Since this was my first time here, I was busy on the outside getting more details from the relatives. Then another middle-aged man arrived, whom Jiang Tianyong recognized immediately as someone surnamed Zhou from the procuratorate who had been there when they filed their previous complaint. As a legal practitioner, my first thought was that if someone from the procuratorate had arrived, he was there to resolve the matter. So I told everyone to quiet down and asked him to resolve the issue. I never expected that this guy would respond by saying that he couldn’t get involved because he was only a temporary employee at the procuratorate. Then, he quickly turned and left. By then, detainee relatives had already recognized him and said that he wasn’t from the procuratorate after all and was lying about being a temporary employee. Actually, he was a domestic security police officer—a deputy captain, no less—named Yu Wenbo.

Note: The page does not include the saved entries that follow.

First-principles data

SrPdF6 (R-3m) by DFT (PBEsol) (remark: doubtful) => direction-averaged hole mass mh (harmonic mean) 4.553 m0
NiPtO4 (P-3m1), uniaxially strained by -3% along [0001], zero transverse strain by optB88-vdW (remark: doubtful: the gap is so narrow that the bands may be inverted) => direction-averaged hole mass mh (harmonic mean) 2.480 m0
Mg2SnTe4 (I-42m) by DFT (r2SCAN) => direction-averaged hole mass mh (harmonic mean) 0.481 m0, Hill shear modulus 10.59 GPa, VRH Young's modulus 27.33 GPa, stiffness matrix element C11 30.20 GPa, stiffness matrix element C12 12.53 GPa
C18H8S4 (P21/c) by r²SCAN+D3(BJ) => direction-averaged hole mass mh (harmonic mean) 1.350 m0
ordered SnSe0.5Te0.5 (Cm) by r²SCAN+rVV10 => direction-averaged hole mass mh (harmonic mean) 0.164 m0
Zn3Pb5Se4Te4 (Cm) by DFT (r2SCAN) => direction-averaged hole mass mh (harmonic mean) 0.540 m0, optical transition energy (median) 3.692 eV
ordered Mg0.75Zn0.25O (Cmmm), lattice parameters set to Mg3MnO4 values by hybrid DFT (HSE06) (remark: doubtful) => direction-averaged hole mass mh (harmonic mean) 4.102 m0
c-boron phosphide by DFT (PBEsol) => direction-averaged hole mass mh (harmonic mean) 0.277 m0
hexagonal beta-CuCNS by DFT (PBEsol) => direction-averaged hole mass mh (harmonic mean) 0.716 m0
magnesium metagermanate (P21/m) by rev-vdW-DF2 => direction-averaged hole mass mh (harmonic mean) 3.682 m0
Cd6SSeTe4 (P3m1) by DFT (r2SCAN) => direction-averaged hole mass mh (harmonic mean) 0.262 m0
Cd3Sn2SSe4 (R3m) by DFT (PBEsol) (remark: doubtful: the gap is so narrow that the bands may be inverted) => direction-averaged hole mass mh (harmonic mean) 0.714 m0
MgBeSi2As4 (I-4), -3% (001) biaxial strain by DFT (r2SCAN) => direction-averaged hole mass mh (harmonic mean) 0.269 m0, strain energy 14.61 meV atom⁻¹, mean biaxial stress (tension positive) -3.817 GPa
Ba2AgSbO6 (I4/m), +2.4% uniaxial strain along [001], other dimensions held by DFT (PBEsol) (remark: doubtful: two programs disagree under PBEsol) => direction-averaged hole mass mh (harmonic mean) 3.370 m0
C2H6Hg (P21/c) by mTASK (remark: doubtful) => direction-averaged hole mass mh (harmonic mean) 2.634 m0
ordered In0.75Ga0.25Se (P3m1), -1.6% [11-20] uniaxial strain by DFT-LDA => direction-averaged hole mass mh (harmonic mean) 0.119 m0
KBi2NbS6 (C2/m) by DFT (r2SCAN) => direction-averaged hole mass mh (harmonic mean) 0.879 m0
RaSr4O5 (C2/m) by DFT (r2SCAN) => direction-averaged hole mass mh (harmonic mean) 1.962 m0
Rb2NaFeBr6 (Fm-3m), lattice parameters set to Cs2NaFeBr6 values by DFT (r2SCAN) (remark: doubtful) => direction-averaged hole mass mh (harmonic mean) 1.228 m0
C4H5N3O2 (P1), at p = 4 GPa by r²SCAN+D3(BJ) => direction-averaged hole mass mh (harmonic mean) 1.518 m0
LaY3Ge2Mo2O16 (C2), +3% (010) biaxial strain by DFT (r2SCAN) (remark: doubtful) => direction-averaged hole mass mh (harmonic mean) 5.520 m0
CAtN (R3m), lattice parameters set to CIN values by rVV10 => direction-averaged hole mass mh (harmonic mean) 1.177 m0
C6H8N2O2 (P21/c), biaxially strained by +2.4% in the (001) plane, cell otherwise fixed by rVV10 => direction-averaged hole mass mh (harmonic mean) 3.160 m0, strain energy 1.092 meV atom⁻¹, mean biaxial stress (tension positive) 0.751 GPa
ordered Ga0.2Al0.8As (I-4m2), -1% [110] uniaxial strain by r²SCAN+rVV10 => direction-averaged hole mass mh (harmonic mean) 0.269 m0
TlNa4Cl5 (Immm) by DFT (r2SCAN) (remark: doubtful) => direction-averaged hole mass mh (harmonic mean) 0.708 m0
rubidium fluoride (R3m) by DFT-LDA => direction-averaged hole mass mh (harmonic mean) 2.741 m0
CaSnC2O6 (R-3), -1.5% (0001) biaxial strain by DFT (r2SCAN) => direction-averaged hole mass mh (harmonic mean) 2.713 m0, strain energy 2.003 meV atom⁻¹, mean biaxial stress (tension positive) -1.502 GPa
TaNiGa (F-43m) by DFT-LDA (remark: doubtful: the gap is so narrow that the bands may be inverted) => direction-averaged hole mass mh (harmonic mean) 0.171 m0
CH4N2O (Pnma) by rVV10 => direction-averaged hole mass mh (harmonic mean) 3.623 m0
PbHgZn2Se4 (P3m1) by DFT (r2SCAN) => direction-averaged hole mass mh (harmonic mean) 0.671 m0
ilmenite-type zinc metastannate (R-3), -1% [0001] uniaxial strain by DFT (PBEsol) => direction-averaged hole mass mh (harmonic mean) 2.636 m0, strain energy 0.697 meV atom⁻¹, uniaxial stress (tension positive) -1.675 GPa
ordered Ga0.75Al0.125In0.125As0.875Sb0.125 (Cm), uniaxially strained by -1.5% along [001], zero transverse strain by LAK => direction-averaged hole mass mh (harmonic mean) 0.214 m0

I was again surprised and more than a bit angry. How could a bona fide officer of the people’s police pose as a procurator when a complaint is made with the state monitoring organ and pretend to be a temporary employee when people go to the scene to defend their rights? What was he trying to do?
We had been at the site for almost an hour, and it was already past 6 p.m. The police officers who came and went from the shared parking lot next door acted as if they saw nothing, and no one came over to express a word of concern. So many things were out of the ordinary here that I began to have a sense of unease. After a brief discussion with Tang, Jiang, and Wang, we decided that the facts were basically clear and that we’d go to the procuratorate the next day to press them for a response to the earlier complaint and make a new complaint on behalf of my client. So, we decided to leave.
As we left, we discovered that the car we’d come in had disappeared. When we made contact with the driver, he told us that the police had chased him out of town and he didn’t dare take us back. After a long back-and-forth, the driver finally agreed to come back to pick us up. But when he returned, he was being closely followed by three vehicles. One of them had plates, which Jiang Tianyong probably already reported. The other two vehicles had clearly covered up their license plates. We returned to Jiansanjiang, ate dinner, and took two rooms at a hotel next door to the procuratorate, where we prepared to file a complaint the next day. Because I’d spent so much time in hard-seat and then ran around all day, I fell asleep before even preparing my complaint documents.